Artisanal (commercial) hook & line fishers will be limited to 10 tonnes per vessel per year (compared with 1.3 tonnes per month in ten months of 2016) while recreational landings will be limited to 10 bass per month (compared to 1 fish per day from July-December 2016).
A closed season will apply in February and March in order to protect spawning aggregations of bass – a measure needed because the spawning stock biomass has reached critically low levels. Catch and release angling will be allowed in these months.
The Commission has maintained a 1 per cent bycatch allowance for demersal trawls and seines but included a cap of up to 1 tonne per month in addition for 2017.
EAA is disappointed that the Commission’s proposals did not include extending the measures to the southern stock which may now see increased fishing pressure due to displacement of those fishing with trawls and nets from the northern to the southern Regions where the Commission’s proposed measures would not apply. In order to prevent a repeat of the northern bas stock decline EAA believes the precautionary approach should be applied in the absence of more evidence about the status of southern bass stocks. This should include raising the minimum conservation reference size to 42cm; a measure which was applied to northern bass in 2015.
EAA is pleased that the Commission has seen fit to not increase the bycatch allowance for demersal trawl and seine fisheries which would have done nothing to reduce fishing mortality. EAA believes that further effort must be directed at increasing selectivity and avoidance measures for these fisheries. Hook and line fishing is highly selective with high rates of survival of fish returned to sea. Management can therefore be fine-tuned with measures to further increase the spawning stock such as the introduction of a higher minimum conservation reference size and a maximum size which would protect the fecund ‘super-spawners’.
EAA supports the closure of all fishing to protect spawning aggregations of bass on the condition that the measure applies equally to all stakeholders. However, last year saw the Commission’s proposal for a six-month moratorium for all forms of fishing watered down with exemptions granted for hook & line and fixed nets.

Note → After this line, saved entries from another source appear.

DFT results

the cyclo-CH2CH2CH2CH2CHCH adsorption structure on Mo(111) was studied in rev-vdW-DF2 (remark: this method missed its lab check on binding energies), where its harmonic free energy of adsorption at 10 Pa (200 °C) equals -0.32 eV, its harmonic free energy of adsorption at 10 Pa (300 °C) equals -0.04 eV and its harmonic free energy of adsorption at 10 Pa (400 °C) equals 0.24 eV.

First-principles data

Task: estimate the DFT (PBEsol) result for B3 ZnO (-3% (110) biaxial strain).
Answer: lowest q = 0 optical phonon frequency ν_opt (minus sign if imaginary) 394.6 cm^-1

Q: What does DFT (r2SCAN) give for the sodium niobium nitride NaNbN2 (R-3m) (ε_[1-100] = +1%, uniaxial)?
A: The strain energy is 1.395 meV per atom and the σ (uniaxial, tension positive) is 3.957 GPa.

Task: estimate the DFT (PBEsol) result for dhcp Cu (ε_[11-20] = +0.5%, uniaxial).
Answer: volume 11 Å3/atom
As measured, unstrained Cu (Fm-3m) has a volume of 11.49 Å³/atom (180 K, diffraction).

Q: What does SevenNet-l3i5 (machine-learned potential) give for the Pt-Co-Ni compound PtCoNi6 (P4/mmm)?
A: The bulk modulus K is 233 GPa.

Task: estimate the DFT (PBEsol) result for elpasolite Na2LiAlH6 (ε_[110] = -1%, uniaxial).
Answer: strain energy 0.281 meV per atom and σ (uniaxial, tension positive) -0.737 GPa

Task: estimate the DFT (r2SCAN) result for FeCoMn (P3m1).
Answer: calculated band gap 0.0 eV

Q: What does PET-MAD-S 1.6+D3(BJ) (machine-learned potential) give for O3-NaScO2 (ε_[0001] = +2.4%, uniaxial)?
A: The volume is 12 Å3/atom.
When unstrained NaScO2 (R-3m) is measured, the volume is 11.77 Å³/atom (diffraction).

Task: estimate the DFT (PBE) result for the lithium aluminum hydride LiAlH4 (P-43m) (+1.5% biaxial strain parallel to (110), zero out-of-plane strain).
Answer: strain energy 0.790 meV per atom and average in-plane stress (σxx + σyy)/2 (tensile > 0) 0.722 GPa

Task: estimate the SevenNet-l3i5 (machine-learned potential) result for NaNbO3 (Amm2).
Answer: lowest q = 0 optical phonon frequency ν_opt (minus sign if imaginary) 49.23 cm^-1

Q: What does PET-OMat-S (machine-learned potential) give for R8 Ge (R-3) (-2.25% biaxial strain parallel to (11-20), zero out-of-plane strain)?
A: The strain energy is 9.045 meV per atom and the average in-plane stress (σxx + σyy)/2 (tensile > 0) is -3.128 GPa.

Task: estimate the PET-OMAD-S (machine-learned potential) result for Sn2GeSi (R3m).
Answer: volume 28 Å3/atom

Q: What does DFT (r2SCAN) give for the magnesium yttrium oxide MgY2O4 (I4/mmm) (under 2 GPa pressure)?
A: The volume is 12 Å3/atom.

Q: What does vdW-DF-cx give for Pt3Ag7 intermetallic (Pmm2) (remark: doubtful: it includes the strain energy of another functional's geometry)?
A: The formation enthalpy is 0.02 eV per atom.

Q: What does WC give for BiCa8SbTe4Br2 (C222)?
A: The formation enthalpy is -1.53 eV per atom.

Task: estimate the GGA-PBEsol result for Pt12SnPb3 (Im-3m).
Answer: formation enthalpy -0.16 eV per atom

Task: estimate the r²SCAN result for Pd3NiSe8 (C2/m) (remark: doubtful: it includes the strain energy of another functional's geometry).
Answer: formation enthalpy -0.30 eV per atom

Q: What does r2SCAN+rVV10 give for InAlCl6 (C2)?
A: The formation enthalpy is -1.65 eV per atom.

Task: estimate the r2SCAN+D3(BJ) result for the gallium selenide Ga2Se5 (C2/m).
Answer: formation enthalpy -0.46 eV per atom

Q: What does r2SCAN+D3(BJ) give for a 2D form of Sb6SSe3Te5 (Cm) (1 monolayer)?
A: The formation enthalpy is -0.12 eV per atom.

Task: estimate the r²SCAN result for the titanium cobalt iridium arsenide Ti4CoIr3As4 (P-43m).
Answer: formation enthalpy -0.95 eV per atom

Task: estimate the rev-vdW-DF2 result for the tin bismuth telluride SnBiTe3 (P-31m).
Answer: formation enthalpy -0.15 eV per atom

Task: estimate the GGA-PBEsol result for RuRh3 (I4/mmm).
Answer: formation enthalpy 0.02 eV per atom

Task: estimate the LAK result for Zr2Hf4CO2 (C2/m) (remark: doubtful: it includes the strain energy of another functional's geometry).
Answer: formation enthalpy -1.46 eV per atom

Task: estimate the r²SCAN result for In2Ba2AsP (Pmn2_1).
Answer: formation enthalpy -0.98 eV per atom

Task: estimate the HSE result for Zr2Nb2CN3 (R3m) (remark: doubtful: it includes the strain energy of another functional's geometry).
Answer: formation enthalpy -1.33 eV per atom

Task: estimate the r2SCAN+D3(BJ) result for the bismuth sulfide BiS2 (C2/m).
Answer: formation enthalpy -0.43 eV per atom

Task: estimate the SevenNet-l3i5 (machine-learned potential) result for the strontium tin oxide SrSnO3 (Cmcm).
Answer: formation enthalpy -2.17 eV per atom

Task: estimate the PET-OMAD-S (machine-learned potential) result for ScTi4Ir5 (P4/mmm).
Answer: formation enthalpy -0.87 eV per atom

Q: What does BEEF-vdW give for the zirconium titanium tantalum germanide ZrTiTaGe2 (Cmmm)?
A: The formation enthalpy is -0.60 eV per atom.

Task: estimate the r²SCAN result for SrPdIn (Pnma).
Answer: formation enthalpy -0.73 eV per atom

Task: estimate the r²SCAN result for Gd2TaNbO8 (P2).
Answer: formation enthalpy -3.50 eV per atom

Q: What does GGA-PBEsol give for the strontium iridium cobalt boride SrIrCoB2 (I-4m2)?
A: The formation enthalpy is -0.45 eV per atom.

Task: estimate the GGA-PBEsol result for the nickel tin antimonide Ni2SnSb (P-6m2).
Answer: formation enthalpy -0.33 eV per atom

Q: What does SevenNet-0 (machine-learned potential) give for Ti6Ru4CuRh intermetallic (I4/mmm)?
A: The formation enthalpy is -0.67 eV per atom.

Task: estimate the LAK result for the strontium palladium zinc silicide Sr2Pd3ZnSi4 (P-4m2).
Answer: formation enthalpy -0.49 eV per atom

Q: What does HSE give for Cr2Cu2Ba2Te5S (Pm) (remark: doubtful: it includes the strain energy of another functional's geometry)?
A: The formation enthalpy is -0.98 eV per atom.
Q: What does r2SCAN+D3(BJ) give for Bi2Se2IBr (space group Pm) (+2.4% uniaxial strain along [001], other dimensions held)?
A: The energy relative to the unstrained structure is 2.523 meV/atom and the σ (uniaxial, tension positive) is 0.953 GPa.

Compound	Space group	System	Theory	Remark	Result	experiment
MoPt	P-6m2	-	r2SCAN+SOC	-	V/N 15 Å3/atom	-
Hf2Zr2CN3	Cmmm	-	HSE06	doubtful: it includes the strain energy of another functional's geometry	E_f -1.7 eV/atom	-
In5P2As3	I-4m2	-	PBEsol	-	V/N 27 Å3/atom	-
antifluorite K2Te	-	+4.5% axial strain in the [001] direction	WC	-	theoretical direct gap Eg,dir 2.283 eV	-
1T-PdSe2	P-3m1	-	TPSS	-	electronic DOS in a window of about ±0.2 eV centered on the Fermi energy 0.403 states/eV per atom; ⟨vF⟩ 5.409 10⁵ m/s	-
InGa2AlN2As2	Pm	at 4 gigapascals	HSE06	-	V/N 17 Å3/atom	-
Ca6Cu2AuBi3	Immm	-	vdW-DF3-opt2	-	E_f -0.6 eV/atom	-
Ne	Pm-3n	-	RS-DDH	-	theoretical energy band gap 20.9 eV	Ne (solid, Fm-3m): band gap = 21.69 eV (0 K)
SrAlInSnO6	R3	-	PBEsol	-	E_f -2.3 eV/atom	-
In5P4As	I-4	-	r2SCAN	-	lowest zone-center optical phonon frequency (negative if imaginary) 71.09 1/cm; average lattice thermal conductivity at room temperature 42.95 W/(m K); lattice thermal conductivity perpendicular to the c axis at room temperature 43.45 W/(m K); κph ∥ c at room temperature 41.94 W/(m K); average lattice thermal conductivity of the isotopically pure crystal at room temperature 43.15 W/(m K)	-
Ca2ZnO3	Cc	-	HSE06	-	theoretical direct gap Eg,dir 4.287 eV	-
InB3As4	R3m	at 10 gigapascals	PBEsol	-	V/N 15 Å3/atom	-
Zr2Si	I4/mcm	-	PBEsol	-	V/N 19 Å3/atom	volume = 19.29 Å³/atom (diffraction)
LaCuAs	P63/mmc	at the lattice parameters of LaAgAs	WC	-	theoretical energy band gap 0.0 eV	-
D022 VPd3	-	+2% (001) biaxial strain	vdW-DF2	-	V/N 16 Å3/atom	unstrained VPd3 (I4/mmm): volume = 14.34 Å³/atom (diffraction)
BaPtZnIn	Cm	-	PET-OMat-S (machine-learned potential)	-	V/N 27 Å3/atom	-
Simulation summary

formula  system  theory  average DOS within approximately ±0.4 eV of the Fermi level [states/eV per atom]
S2 Ta1  substitutional chlorine impurity at the sulfur site (Cl_S) in a sheet, 1 in 24  r2SCAN  0.317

DFT results

When Mn3SnN (space group Cmcm, orthorhombic) is calculated with r²SCAN, the magnetic moment is 0.00 Bohr magnetons per atom. In experiments on Mn3SnN (perovskite, Pm-3m), the saturation moment per atom is 0.396 μB (ferromagnetic, per Mn atom). When NbFe2Rh3 (space group P4/nmm) is calculated with r²SCAN, the magnetic moment is 0.00 Bohr magnetons per atom. When Ca2PdZrO6 (space group P21, monoclinic) is calculated with r²SCAN, the magnetic moment is 0.00 Bohr magnetons per atom. When BaScCo3 (space group P4/nmm, tetragonal) is calculated with r²SCAN, the magnetic moment is 0.81 Bohr magnetons per atom. We ran r²SCAN on MgIn2Ga (space group Cmc21, orthorhombic) and found that its magnetic moment is 0.00 Bohr magnetons per atom. We ran r²SCAN on AgScMoO5 (space group Cccm) and found that its magnetic moment is 0.00 Bohr magnetons per atom. We ran r²SCAN on In2Sn3Si2 (space group P-1, triclinic) and found that its magnetic moment is 0.00 Bohr magnetons per atom. We ran r2SCAN+rVV10 on NiGa2Sb3 (space group P3m1, trigonal) and found that its magnetic moment is 0.00 Bohr magnetons per atom. We ran r2SCAN+U on Ba2MnF7 (space group P21/c, monoclinic) and found that its magnetic moment is 0.00 Bohr magnetons per atom. We ran r²SCAN on CaPtH6 (space group F-43m, cubic) and found that its magnetic moment is 0.00 Bohr magnetons per atom. When FePdF4 (space group P-3, trigonal) is calculated with r2SCAN+U, the magnetic moment is 0.28 Bohr magnetons per atom. When Co6PdPt (space group P4/mmm, tetragonal) is calculated with r²SCAN, the magnetic moment is 1.53 Bohr magnetons per atom. We ran r2SCAN+U on Ni2GeO4 (space group Fd-3m) and found that its magnetic moment is 0.00 Bohr magnetons per atom. We ran r²SCAN on MnP-type FeP (space group Pnma, orthorhombic) and found that its magnetic moment is 0.00 Bohr magnetons per atom. We ran r²SCAN on Sr3Nb2CS4 (space group P21/c, monoclinic) and found that its magnetic moment is 0.00 Bohr magnetons per atom. We ran HSE on GaAlS3 (space group Pnma, orthorhombic) and found that its magnetic moment is 0.00 Bohr magnetons per atom. We ran r2SCAN+rVV10 on Bi2SbSe5 (space group P2/c, monoclinic) and found that its magnetic moment is 0.00 Bohr magnetons per atom. When BaCuO2 (space group Cmcm) is calculated with HSE, the magnetic moment is 0.25 Bohr magnetons per atom. When In6B (space group Pmmn) is calculated with r²SCAN, the magnetic moment is 0.00 Bohr magnetons per atom. When Cu5Se3 (space group P42/mnm) is calculated with r2SCAN+rVV10, the magnetic moment is 0.00 Bohr magnetons per atom. We ran r²SCAN on Y3Hf5Si5 (space group P4/mbm, tetragonal) and found that its magnetic moment is 0.00 Bohr magnetons per atom. When KCN (space group C2, monoclinic) is calculated with r²SCAN, the magnetic moment is 0.00 Bohr magnetons per atom. When NiInO3 (space group R3, rhombohedral) is calculated with HSE (remark: the magnetic order is undecided), the magnetic moment is 0.20 Bohr magnetons per atom. When Cu2MgMn3O8 (space group P4332) is calculated with r2SCAN+rVV10, the magnetic moment is 0.64 Bohr magnetons per atom. Experimentally, CuMg0.5Mn1.5O4 (alloy, spinel, Fd-3m) has a saturation moment per atom of 0.546 μB (4.2 K, treated at 700 C in N2, cooled very slowly).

It will be unacceptable for the European Council to increase fishing mortality in 2017 by granting similar exemptions.
David Mitchell, Chairman of the EAA Sea Sub-Group, said: “The Commission’s proposals for bass should be welcomed by the hundreds of thousands of anglers who represent those members of society who fish recreationally for publicly-owned sea bass and will get a fairer deal with the monthly bag limit EAA has been arguing in favour of for some time now. There’s no room for nets in the fishery in 2017 given the contribution they have made driving the stock to its lowest recorded level.
The Council of Ministers must now back the Commission’s proposals and avoid a repeat of last year’s disastrous negotiations which failed to reduce fishing mortality sufficiently as well as being roundly unpopular with both commercial and recreational fishers”.
Jan Kappel, EAA Secretary General, said: “A slow growing, late maturing, fish like bass is unfit for that kind of free large scale commercial fishing, which took off in the 1970s and was allowed to continue until the stock was severely depleted. Ireland banned commercial fishing for bass in 1990 due to depletion of the stock. This was a stark warning to other countries but was ignored. We are confident that the management measures for last year, this year and 2017, and the long term management plan to come, will turn the tide – but don’t throw the baby out with the bath water, please! Our sector was hit very hard this year, and needs ‘more air’ next year.”